Carrie Chapman Catt, whose Winning Plan facilitated the suffragists’ success in 1920, has come under scrutiny for her attitude towards black activists. In 1921 Catt singled out 12 suffragists for a special honor. She had their names inscribed on bronze plaques that she affixed to stately trees growing on farmland she owned in Westchester County, New York. All the women Catt honored were white.
Present-day Iowa artist Mary Kline-Misol is honoring 19 suffragists by painting their portraits for her Battle for the Ballot: The Suffrage Project. Besides writing 19 brief biographies to accompany this exhibit, Kline-Misol incorporated historical photos into each woman’s portrait.
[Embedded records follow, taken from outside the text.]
| Compound | Symmetry | Case | Method | Remark | Result |
|---|---|---|---|---|---|
| amorphous Si–Na–O (25.3 at.% Si, 16.1 at.% Na and 58.6 at.% O) | - | - | ML-r²SCAN+rVV10 | a learned potential made the glass | E-modulus 50.7 GPa |
| rhombohedral BiGaO3 | R3c | neutral V_O, O-rich | ML-r²SCAN+rVV10 | - | formation energy 4.53 eV |
| tetragonal Na2N | P4/nmm | (1 1 2) slab | ML-r²SCAN | - | surface energy 0.23 J/m^2 |
| triclinic Sc2NbAsF14 | P-1 | - | ML-r²SCAN | - | valence-band hole effective mass 10.4 m_0 |
| Hf0.9P0.1O2.05/WS2 monolayer | - | - | ML-r²SCAN with hybrid band edges | a learned potential made the glass; this method failed a lab check | conduction band offset (CBO, barrier for electrons) 1.94 eV |
| Sn(100) contact to SnO monolayer | - | - | ML-r²SCAN+rVV10 with HSE06 band edges | this method failed a lab check | φBn 1.79 eV |
| triclinic C20H28N2O10 | P-1 | - | ML-r²SCAN+rVV10 | - | electron effective mass 7.1 m_0 |
| monoclinic Hf12ZnGe | C2 | - | ML-GGA-PBEsol | - | predicted Eg 0.00 eV |
| interface between Mg2La and Si(110), with segregated H | - | - | ML-r²SCAN with HSE06 band edges | this method failed a lab check | φBn 0.41 eV |
| Ba4Sb2O(001)/Ta2O5(111) junction | - | - | ML-r²SCAN+rVV10 | this method failed a lab check | W_sep 1.03 J/m^2 |
| amorphous GeAsSbSe (atomic ratio Ge:As:Sb:Se = 13:11:14:62) | - | - | an ML model of a learned potential | - | volumetric mass density 4.45 g cm⁻³ |
| amorphous Si–Ta–Y–O (18.4 at.% Si, 10.3 at.% Ta, 3.5 at.% Y and 67.8 at.% O) | - | - | ML-r²SCAN | a learned potential made the glass | formation energy per atom -3.02 eV atom⁻¹ |
| In2Ta4C3 | P-6m2 | - | ML-r²SCAN | - | predicted Eg 0.00 eV |
| amorphous InAsTeS (atomic ratio In:As:Te:S = 27:13:20:40) | - | - | ML-r²SCAN+rVV10 | a learned potential made the glass | volumetric mass density 4.77 g cm⁻³ |
| tetragonal Ag2GaAl | I41md | (1 1 0) slab | ML-r²SCAN | - | work function 4.41 eV |
| rhombohedral ZnNiS2 | R3m | - | ML-r²SCAN | without LO-TO splitting | top zone-centre optical mode 348 cm⁻¹ |
| tetragonal V3HgIrO10 | P4mm | (2 1 1) slab | ML-GGA-PBEsol | - | work function 6.15 eV |
| orthorhombic BaIrGa4 | Pmma | (0 1 2) slab | ML-r²SCAN | - | work function 3.48 eV |
| orthorhombic Mn4O | Cmce | (0 0 1) slab | ML-r²SCAN | - | surface energy 1.26 J/m^2 |
| tetragonal Os4Pt3 | I4/mmm | - | ML-r²SCAN | - | bulk modulus B 335 GPa |
| orthorhombic PbYb2S4 | Pnma | - | ML-HSE06 | - | predicted Eg 1.54 eV |
| CoGa3(100)/AgInS2(101) contact | - | - | ML-r²SCAN+rVV10 with HSE06 band edges | this method failed a lab check | φBn 0.21 eV |
| rhombohedral HfTaSi | R-3m | - | ML-GGA-PBEsol | - | bulk modulus B 172 GPa |
| cubic Mo3FeNiN | P213 | - | ML-r²SCAN | - | E_form -0.21 eV atom⁻¹ |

Approximate values from a learned model (not first-principles results).

amorphous Ge4Te96; ML-r²SCAN+rVV10 (remark: a learned potential made the glass); mass density ρ$_m$: 5.71 g/cm³
a-SiO$_2$-BaO-Al$_2$O$_3$-Ta$_2$O$_5$ (25 mol% BaO, 8.5 mol% Al$_2$O$_3$ and 5.1 mol% Ta$_2$O$_5$, balance SiO$_2$); ML-r²SCAN+rVV10 (remark: a learned potential made the glass); formation energy E$_f$: -3.14 eV per atom
FrCsK4Sb2 (Fm-3m); ML-r²SCAN and r²SCAN+rVV10; ε$_∞$: 6.06
Ga$_{0.875}$In$_{0.125}$As/In$_{0.1875}$Al$_{0.5}$Ga$_{0.3125}$As$_{0.3125}$Sb$_{0.6875}$ interface, pseudomorphic on GaAs$_{0.25}$Sb$_{0.75}$(001); ML-HSE06 + SOC (remark: this method failed a lab check); hole barrier from the first layer into the second layer: -0.10 eV
FeMoSi (Cmcm), (001) facet; ML-RPBE; adsorption energy of atomic nitrogen at the GGA-RPBE level: -0.90 eV
Y$_8$Ge$_3$PSe$_3$ (R$\bar{3}$m), neutral vacancy on the Y sublattice, μ_Y at the Y-rich limit; ML-r²SCAN+rVV10; formation enthalpy: 2.74 eV
Zr$_2$RaS$_5$ (C2/m), (11$\bar{1}$) facet; ML-r²SCAN; E$_{vac}$ − E$_{VBM}$: 5.64 eV
monolayer ZrS$_2$ contacted by Hf(0001); ML-r²SCAN+rVV10 with HSE06 band edges (remark: this method failed a lab check); n-type Schottky barrier: 0.61 eV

Approximate values from a learned model for possibly hypothetical materials (not calculations)

Ag1 Mn1 Th1 (P-62m, #189) | ML-DFT (r2SCAN) | B0: 80 GPa
Ag2 Ga1 In1 Se2 Te2 (Pc, #7) | ML-DFT (r2SCAN) | B0: 46.8 GPa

crystal	symmetry	theory	log moment slope with log volume
LaYRu₂Zn	Imm2	ML-r2SCAN	4.85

Machine-learning estimates:

ML-DFT-r2SCAN run on trigonal Li6HfZr2N6 [P-31m], at 300 kelvin finished: thermal-conductivity-weighted median phonon group velocity = 4.31 km s⁻¹
ML-DFT-r2SCAN run on rhombohedral NaBa3TaO6 [R-3c], at 300 kelvin finished: thermal-conductivity-weighted median phonon group velocity = 2.40 km s⁻¹
ML-r²SCAN+rVV10 run on Hg2ZnTe3 [Cc], at 300 K finished: thermal-conductivity-weighted median phonon group velocity = 1.38 km s⁻¹
ML-r²SCAN+U run on tetragonal Ca2Ti4NiS3O8 [P4_2/m], at 300 kelvin finished: thermal-conductivity-weighted median phonon group velocity = 3.37 km s⁻¹
ML-r²SCAN+U run on CrTiTaO6 [P42nm], at 300 K finished: thermal-conductivity-weighted median phonon group velocity = 3.60 km s⁻¹
ML-r²SCAN+U run on monoclinic SrCaVGaO5 [C2], at 300 kelvin finished: thermal-conductivity-weighted median phonon group velocity = 3.46 km s⁻¹
ML-DFT-r2SCAN run on trigonal ScWReO8 [P3m1], at 300 kelvin finished: thermal-conductivity-weighted median phonon group velocity = 2.00 km s⁻¹
ML-DFT-r2SCAN run on monoclinic AlGa3N4 [Cm], at 300 kelvin finished: thermal-conductivity-weighted median phonon group velocity = 4.24 km s⁻¹
ML-DFT-r2SCAN run on hexagonal Ge3ZnTiWO9 [P6_3mc], at 300 kelvin finished: thermal-conductivity-weighted median phonon group velocity = 2.23 km s⁻¹
ML-DFT-r2SCAN run on tetragonal SrAg2F8 [I-4], at 300 kelvin finished: thermal-conductivity-weighted median phonon group velocity = 1.56 km s⁻¹
ML-r²SCAN+rVV10 run on triclinic TeS [P1], at 300 kelvin finished: thermal-conductivity-weighted median phonon group velocity = 1.63 km s⁻¹
ML-DFT-r2SCAN run on Ba4Sr6CdWO14 [P21], at 300 K finished: thermal-conductivity-weighted median phonon group velocity = 2.34 km s⁻¹
ML-r²SCAN+U run on hexagonal K2Mn3V2O8(SeO3) [P6_3/m], at 300 kelvin finished: thermal-conductivity-weighted median phonon group velocity = 2.46 km s⁻¹
ML-DFT-r2SCAN run on orthorhombic ZnSr2TiO5 [Immm], at 300 kelvin finished: thermal-conductivity-weighted median phonon group velocity = 3.13 km s⁻¹
ML-DFT-r2SCAN run on monoclinic Sc2Se2S [C2/c], at 300 kelvin finished: thermal-conductivity-weighted median phonon group velocity = 2.56 km s⁻¹
ML-DFT-r2SCAN run on Ba3In2Ge3O12 [Ia-3d], at 300 K finished: thermal-conductivity-weighted median phonon group velocity = 2.75 km s⁻¹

Neural-network predictions for known or invented materials:

Crystal	Space group	Case	Method	Surface energy per unit area [J m⁻²]
Li₃Zn	Fm3̄m, No. 225	(210) face	ML-r2SCAN meta-GGA	0.64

Surrogate-model predictions for known or invented materials

ML-r2SCAN+SOC predicts that Pd2ZrO6 in P-31m, #162 has a conduction-band spin splitting of 0.0 meV.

Values estimated by a neural network for real and hypothetical materials:

When monolayer antimonene on IrO2(110) is calculated with ML-r2SCAN+rVV10, the unrelaxed work of adhesion is 2.4 J m⁻².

Neural-network predictions.

Calculations on a KNbO3/LaxBi1−xGaO3 (x = 0.5) heterostructure (substrate: LaScO3(001)) with an ML model of a dielectric-dependent hybrid with spin–orbit coupling (remark: this method failed a lab check) yield a valence band step from the second layer to the first layer of -0.32 eV.
Calculations on a CaHfO3/AgTaO3 heterostructure (substrate: BaSnO3(001)) with an ML model of a dielectric-dependent hybrid with spin–orbit coupling (remark: this method failed a lab check) yield a valence band step from the second layer to the first layer of -0.90 eV.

Task: estimate the ML-r2SCAN with HSE06 band edges result for Al on Si's site in Ag2ZnSiS4 (Pmn21) (in the growth that favours it most) (remark: further charges may be stable).
Answer: defect formation energy E^f for a mid-gap Fermi level -0.09 eV

Task: estimate the ML-r2SCAN+rVV10 result for the 1L InSe/HfTe2 interface.
Answer: unrelaxed work of separation W_sep 0.26 J m⁻²

Task: estimate the ML-r²SCAN result for TiLaSbO6 (P-31c).
Answer: estimated energy band gap 3.57 eV

Q: What does ML-r²SCAN give for Al2ZnMn2B2 (R-3)?
A: The compression modulus is 124 GPa.

Q: What does ML-HSE06 with spin–orbit coupling give for ZnO/In0.125Al0.875N on GaN(0001) (remark: this method failed a lab check)?
A: The valence-band offset (ZnO minus In0.125Al0.875N) is 0.52 eV.

Task: estimate the ML-HSE06 on a learned potential's paths result for diffusion of interstitial lithium in Mo3LiKO10 (Pnma) (ion charge: 1, path: the easiest).
Answer: migration energy 0.51 eV

Task: estimate the ML-r2SCAN+rVV10 with HSE06 band edges result for Si2N2O(100) on a BaSrTi2O6(100) [perovskite (110)] substrate.
Answer: valence-band offset (Si2N2O minus BaSrTi2O6) 0.22 eV

Q: What does ML-r2SCAN+U, with HSE06's ε∞ give for Ni8Cr14Nb2O55 (Pa-3)?
A: The ε(0) is 8.2.

Q: What does ML-r2SCAN+rVV10 with HSE06 band edges give for P on Al's site in Al2AsP (P-4m2) (remark: further charges may be stable)?
A: The (+1/0) thermodynamic transition level above the valence band edge is 1.35 eV.

Q: What does ML-r2SCAN with hybrid band edges give for the Ta0.7Hf0.3O2.35/4H-SiC heterojunction (remark: a learned potential made the glass; this method failed a lab check)?
A: The conduction-band offset (Ta0.7Hf0.3O2.35 minus 4H-SiC) is 0.45 eV.

Task: estimate the ML-r²SCAN result for PdRhSb4 (P21/c).
Answer: intraband plasma frequency 3.17 eV

Q: What does ML-r2SCAN+U give for Mn2K2Cs3F9 (C2/m)?
A: The compression modulus is 39.2 GPa.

Her paintings feature ten black women and nine white ones.
This year, the League of Women Voters of Iowa and its local chapters are honoring suffragists through a special campaign: Hard Won Not Done, A Commemoration of the 100th Anniversary of the Ratification of the 19th Amendment from an Iowa Perspective. Dozens of projects are in the works. One championing the contributions of non-white women is titled Toward a Universal Suffrage: African American Women in Iowa and the Vote for All. The published goal of this project is “to tell the story of suffragist women in Iowa whose histories have been unwritten, overlooked, or written out of mainstream history.” Aided by partners, this project’s organizers will create a database that ensures that the stories of non-white suffragists are known to all Iowans. A traveling exhibit focusing on African American suffragists in Iowa will be created as well.